According to the Oniguruma documentation, the \d character type matches:
decimal digit char
Unicode: General_Category -- Decimal_Number
However, scanning for \d in a string with all the Decimal_Number characters results in only latin 0-9 digits being matched:
#encoding: utf-8
require 'open-uri'
html = open("http://www.fileformat.info/info/unicode/category/Nd/list.htm").read
digits = html.scan(/U\+([\da-f]{4})/i).flatten.map{ |s| s.to_i(16) }.pack('U*')
puts digits.encoding, digits
#=> UTF-8
#=> 0123456789٠١٢٣٤٥٦٧٨٩۰۱۲۳۴۵۶۷۸۹߀߁߂߃߄߅߆߇߈߉०१२३४५६७८९০১২৩৪৫৬৭৮৯੦੧੨…
p RUBY_DESCRIPTION, digits.scan(/\d/)
#=> "ruby 1.9.2p180 (2011-02-18) [i386-mingw32]"
#=> ["0", "1", "2", "3", "4", "5", "6", "7", "8", "9"]
Am I misreading the documentation? Why doesn't \d match other Unicode numerals, and/or is there a way to make it do so?

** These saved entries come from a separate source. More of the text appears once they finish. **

Calculated properties

Q: What does HSE06, as a correction to r2SCAN+U+rVV10 give for nickel sulfate (011) (Cmcm)?
A: The ionisation energy by HSE06 is 9.10 eV and the electron affinity by HSE06 at the most stable face is 4.03 eV.

Q: What does HSE06, as a correction to r2SCAN+rVV10 give for a (101)-oriented surface of bismuth gallium sulfide (Bi2Ga4S9) (P2_1/m) (remark: about 1.6 eV more on a face of like energy)?
A: The ionisation energy by HSE06 is 5.33 eV and the electron affinity by HSE06 at the most stable face is 3.15 eV.

Task: estimate the HSE06, as a correction to r2SCAN+rVV10 result for the (010) surface of BiS2 (C2/m).
Answer: ionisation energy by HSE06 5.52 eV and electron affinity by HSE06 3.91 eV

Task: estimate the HSE06, as a correction to r2SCAN+rVV10 result for a (0001)-oriented surface of bismuth tin selenide (Bi2SnSe4) (R-3m).
Answer: ionisation energy by HSE06 5.55 eV and electron affinity by HSE06 4.98 eV

Task: estimate the HSE06, as a correction to r2SCAN+rVV10 result for GeLi2PbS4 (101) (I-42m).
Answer: ionisation energy by HSE06 5.82 eV and electron affinity by HSE06 at the most stable face 2.76 eV

Task: estimate the HSE06, as a correction to r2SCAN+rVV10 result for the (0001) surface of Y2SiCl2 (R-3m).
Answer: ionisation energy by HSE06 4.44 eV and electron affinity by HSE06 at the most stable face 4.17 eV

Task: estimate the HSE06, as a correction to r2SCAN+U+rVV10 result for the (010) surface of MgNiSiO4 (Pnma).
Answer: ionisation energy by HSE06 7.25 eV and electron affinity by HSE06 1.66 eV

Q: What does HSE06, as a correction to r2SCAN+rVV10 give for BCu2InSe4 (101) (I-4)?
A: The ionisation energy by HSE06 is 5.69 eV and the electron affinity by HSE06 is 3.93 eV.

Task: estimate the HSE06, as a correction to r2SCAN+rVV10 result for a (10-14)-oriented surface of geikielite (magnesium titanate) (R-3) (remark: about 1.6 eV less on a face of like energy).
Answer: ionisation energy by HSE06 8.43 eV and electron affinity by HSE06 3.10 eV

Q: What does HSE06, as a correction to r2SCAN+rVV10 give for the (100) surface of LiHgAsO4 (I-4)?
A: The ionisation energy by HSE06 is 8.82 eV and the electron affinity by HSE06 is 5.53 eV.

Task: estimate the HSE06, as a correction to r2SCAN+rVV10 result for the (010) surface of BeGeN2 (Pna21) (against: GaN).
Answer: ionisation energy by HSE06 6.88 eV and electron affinity by HSE06 1.82 eV

Task: estimate the HSE06, as a correction to r2SCAN+rVV10 result for the (010) surface of Ag3AsS4 (Pmn21).
Answer: ionisation energy by HSE06 6.27 eV and electron affinity by HSE06 4.56 eV

Task: estimate the HSE06, as a correction to r2SCAN+rVV10 result for cesium hexafluoroarsenate (11-20) (R-3).
Answer: ionisation energy by HSE06 11.08 eV and electron affinity by HSE06 at the most stable face 2.67 eV

Task: estimate the HSE06, as a correction to r2SCAN+rVV10 result for arsenic trisulfide (010) (P2_1/c).
Answer: ionisation energy by HSE06 6.13 eV and electron affinity by HSE06 at the most stable face 3.62 eV

Task: estimate the HSE06, as a correction to r2SCAN+rVV10 result for the (100) surface of MgSnF4 (C2).
Answer: ionisation energy by HSE06 6.62 eV and electron affinity by HSE06 at the most stable face 2.10 eV

Q: What does HSE06, as a correction to r2SCAN+rVV10 give for the (001) surface of stannite Cu2CdSiTe4 (I-42m)?
A: The ionisation energy by HSE06 is 4.94 eV and the electron affinity by HSE06 at the most stable face is 3.52 eV.

Task: estimate the HSE06, as a correction to r2SCAN+rVV10 result for a (010)-oriented surface of calcium bismuth vanadium oxide (Ca2BiVO6) (Cmc2_1).
Answer: ionisation energy by HSE06 7.34 eV and electron affinity by HSE06 3.23 eV

Task: estimate the HSE06, as a correction to r2SCAN+rVV10 result for a (100)-oriented surface of barium cadmium arsenide (Ba2CdAs2) (Cmc2_1) (atoms: as cut).
Answer: ionisation energy by HSE06 3.79 eV and electron affinity by HSE06 2.61 eV

Q: What does HSE06, as a correction to r2SCAN+rVV10 give for B6Ba2O12Pb (0001) (R-3c)?
A: The ionisation energy by HSE06 is 5.51 eV and the electron affinity by HSE06 is 0.08 eV.

Q: What does HSE06, as a correction to r2SCAN+rVV10 give for a (110)-oriented surface of potassium aluminum telluride (KAlTe2) (I4/mcm) (atoms: as cut)?
A: The ionisation energy by HSE06 is 2.97 eV and the electron affinity by HSE06 is 0.55 eV.

Q: What does HSE06, as a correction to r2SCAN+rVV10 give for zinc-blende beryllium sulfide (110) (F-43m) (atoms: as cut)?
A: The ionisation energy by HSE06 is 6.13 eV and the electron affinity by HSE06 is 2.05 eV.

Task: estimate the HSE06, as a correction to r2SCAN+rVV10 result for NdOPZn (0001) (R-3m) (remark: 4f levels left out).
Answer: ionisation energy by HSE06 4.84 eV and electron affinity by HSE06 at the most stable face 2.84 eV

Q: What does HSE06, as a correction to r2SCAN+rVV10 give for a (010)-oriented surface of cesium samarium cadmium telluride (CsSmCdTe3) (Cmcm) (remark: 4f levels left out)?
A: The ionisation energy by HSE06 is 3.13 eV and the electron affinity by HSE06 at the most stable face is 1.14 eV.

Q: What does HSE06, as a correction to r2SCAN+rVV10 give for the (114) surface of AgIn3Sb2Te2 (P-4m2)?
A: The ionisation energy by HSE06 is 4.98 eV and the electron affinity by HSE06 is 4.37 eV.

Noted by Brian Candler on ruby-talk:
\w only matches ASCII letters and digits, while [[:alpha:]] matches the full set of Unicode letters.
\d only matches ASCII digits, while [[:digit:]] matches the full set of Unicode numbers.
The behavior is thus 'consistent', and we have a simple workaround for Unicode numbers. Reading up on \w in the same Oniguruma doc we see the text:
\w word character
Not Unicode: alphanumeric, "_" and multibyte char.
Unicode: General_Category -- (Letter|Mark|Number|Connector_Punctuation)
In light of the real behavior of Ruby and the "Not Unicode" text above, it would appear that the documentation is describing two modes—a Unicode mode and a Not Unicode mode—and that Ruby is operating in the Not Unicode mode.
This would explain why \d does not match the full Unicode set: although the Oniguruma documentation fails to describe exactly what is matched when in Not Unicode mode, we now know that the behavior documented as "Unicode" is not to be expected.
p "abç".scan(/\w/), "abç".scan(/[[:alpha:]]/)
#=> ["a", "b"]
#=> ["a", "b", "\u00E7"]
It is left as an exercise to the reader to discover how (if at all) to enable Unicode mode in Ruby regexps, as the /u flag (e.g. /\w/u) does not do it. (Perhaps Ruby must be recompiled with a special flag for Oniguruma.)
Update: It would appear that the Oniguruma document I have linked to is not accurate for Ruby 1.9. See this ticket discussion, including these posts:
[Yui NARUSE] "RE.txt is for original Oniguruma, not for Ruby 1.9's regexp. We may need our own document."
[Matz] "Our Oniguruma is forked one. The original Oniguruma found in geocities.jp has not been changed."
Better Reference: Here is official documentation on Ruby 1.9's regexp syntax:
https://github.com/ruby/ruby/blob/trunk/doc/re.rdoc

Try the Unicode character class \p{N} instead. That matches all Unicode digits. No idea why \d isn't working.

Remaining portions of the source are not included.